Signature and Seal Markings:
|Edition I (only edition):
[For illustration of seals listed by seal code letter, see the Seals article.]
Series History and Definitions:
During the two years between mid 1933 and mid 1935 Rakusan produced a series of one hundred eighty individual woodblock-printed fan designs.
These fan designs are printed as negative images with a single impression of black ink.
Although all are actually woodblock prints, this traditional negative-image printing style is called 石摺(り), ishi-zuri
, lit. 'stone rubbing', from its superficial resemblance to that technique.
Rakusan called this series
篁子生石摺画選, Koushisei Ishizuri Gasen
, lit. 'Koushisei's Stone-rubbing Print Selection', but it is usually called here the Fan Series
Rakusan arranged the Fan Series prints into shared-subject groups typically consisting of one design in each of five different fan silhouette shapes.
Each of these groups of Fan Series designs are united by a corresponding polychrome 36 Series design which defines the subject.
Each shared-subject Fan Series group and its 36 Series design together comprise a theme (画題, gadai).
Rakusan did not include the Fan Series in his main sequence numbering.
Therefore, the original number used for each of the 36 Series prints has been modified to identify the Fan Series members of its theme.
The five different fan silhouette shapes have been here assigned arbitrary numbers 1 through 5.
To indicate a fan design these shape designations are added to the 36 Series number separated by a hyphen.
114-2 is the Fan Series design with fan shape 2 in the 114 Ivy theme.
Like all other designs in this series, 114-2 was only produced in a single print run, and few copies are currently documented.
The 114 Ivy
theme is one of the many entirely regular themes represented by a complete fan quintet and a color woodblock print.
The Fan Series
prints of the 114 Ivy
theme were distributed in mid 1934 in installment five (of twelve).
The delivery documents for installment five remain to be discovered, but its delivery month was either July or August 1934.
The woodblock prints would have been printed earlier in the same month as their distribution.
In the preview announcement on the installment four folio, Rakusan used 蔦, tsuta
, 'ivy' as the title for this theme, and that is also the name used here.
The individual designs in the 114 Ivy theme were completed in at least two stages.
Three of the five fan designs (including 114-2) have seal C which indicates a carving date during the first half of 1934.

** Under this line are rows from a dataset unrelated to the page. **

Estimated by a model fitted to DFT

Pnnm Pd2B(110) on R-3m RbSmS2(0001) by ML-r2SCAN+rVV10 (remark: this method failed a lab check: work of separation) => W$_{sep}$ 0.62 J m⁻²
tetragonal AgGaSe$_{2}$(110)/rhombohedral RbErO$_{2}$(0001) stack by ML-r2SCAN+rVV10 => W$_{sep}$ 0.29 J m⁻²
cubic LuPd(110)/cubic GaP(110) stack by ML-r2SCAN+rVV10 (remark: this method failed a lab check: work of separation) => W$_{sep}$ 1.95 J m⁻²
tetragonal MoO$_{2}$(100)/trigonal SrMg$_{2}$Bi$_{2}$(10$\bar{1}$1) stack by ML-r2SCAN+rVV10 (remark: this method failed a lab check: work of separation) => W$_{sep}$ 1.07 J m⁻²
face-centered cubic Ag(111)/tetragonal Mo$_{3}$B$_{2}$(201) stack by ML-r2SCAN+rVV10 => W$_{sep}$ 2.6 J m⁻²
cubic SrTl(111)/tetragonal BaHI(001) stack by ML-r2SCAN+rVV10 (remark: this method failed a lab check: work of separation) => W$_{sep}$ 0.33 J m⁻²
Ni(001) on CeO$_{2}$(111) by ML-r2SCAN+rVV10 (remark: this method failed a lab check: a work of adhesion's change between two substrates) => W$_{sep}$ 2.04 J m⁻²
tetragonal Sn(101)/tetragonal TiAl(101) stack by ML-r2SCAN+rVV10 => W$_{sep}$ 2.16 J m⁻²
α-Ga(001)/monoclinic Zn$_{2}$V$_{2}$O$_{7}$(110) stack by ML-r2SCAN+rVV10 (remark: this method failed a lab check: work of separation) => W$_{sep}$ 0.6 J m⁻²
Fm-3m Ni(100) on R-3m B6As(10-11) by ML-r2SCAN+rVV10 (remark: this method failed a lab check: work of separation) => W$_{sep}$ 3.43 J m⁻²
Fm-3m NdSe(100) on Cmcm FeAl6(100) by ML-r2SCAN+rVV10 => W$_{sep}$ 1.42 J m⁻²
cubic TiN(100)/orthorhombic TiGe$_{2}$(111) stack by ML-r2SCAN+rVV10 => W$_{sep}$ 1.08 J m⁻²
tetragonal FePt(001)/antifluorite Na$_{2}$O(111) stack by ML-r2SCAN+rVV10 (remark: this method failed a lab check: work of separation) => W$_{sep}$ 0.58 J m⁻²
cubic TaIr$_{3}$(100)/cubic CoAl(110) stack by ML-r2SCAN+rVV10 => W$_{sep}$ 5.22 J m⁻²
C2/m Hf2Te(100) on Cmcm Pd3Te2(021) by ML-r2SCAN+rVV10 => W$_{sep}$ 1.98 J m⁻²
rhombohedral RhF$_{3}$(01$\bar{1}$2)/orthorhombic Si$_{2}$N$_{2}$O(110) stack by ML-r2SCAN+rVV10 => W$_{sep}$ 2.31 J m⁻²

The other two fan designs and the 36 Series design 114 have seal B which indicates a later carving period closer to the time of publication.
At least some of these ivy designs were adapted from sketches originally created in the late 1920s for design 17 of the earlier 100 Series (see below).

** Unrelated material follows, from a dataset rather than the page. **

Every entry in this file is a machine-learned estimate of what the listed functional would return, not a calculated or measured result. Some random noise has been added.

The surrogate HSE number for the stepwise interstitial binding energy of a vacant site bordered by four B in substitutional positions in elemental silicon (Si) after capturing an interstitial vanadium atom (remark: all defects neutral) is 3.5 eV.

The composition of 114-2 includes a single shoot of ivy extending across a section of planking.
At upper left is a field cricket.
The orientation of the surface of the planks is uncertain, and it could be either horizontal (as with flooring) or vertical (as with a house wall or fence).
The different patternings of the wood grain show that there are two planks which meet at a straight vertical seam near the middle of the composition. There is a knothole at lower left in the left plank.
The ivy and planking are rendered as a rather simple line drawing which works equally well viewed as ishizuri or as the original. However, the cricket has finer details which make identification possible, and is correctly dark colored only in the original sketch.
The woodblock print of 114-2 was modeled closely on an actual-size original sumi sketch which although lost can be reconstructed by digitally reversing the image of the woodblock print:
114-2 as originally drawn (reconstruction)
Japanese Ivy (Japanese Creeper, Boston Ivy, Grape Ivy), Parthenocissus tricuspidata
, 蔦, つた, ツタ, tsuta
, is a familiar Asian native vine now widely planted around the world.
Although all of the 114 Ivy
theme designs may be this species, some representations are so sketchy that they could equally represent other species of ivy.
The general name for any field (or garden) cricket (family Gryllidae) is 蟋蟀, こおろぎ, コオロギ, koorogi, 'cricket'. The species illustrated in 114-2 is probably Oriental Garden Cricket (Emma Field Cricket), Teleogryllus emma, 閻魔蟋蟀, えんまこおろぎ, エンマコオロギ, en-ma koorogi, lit. 'town-witch cricket'.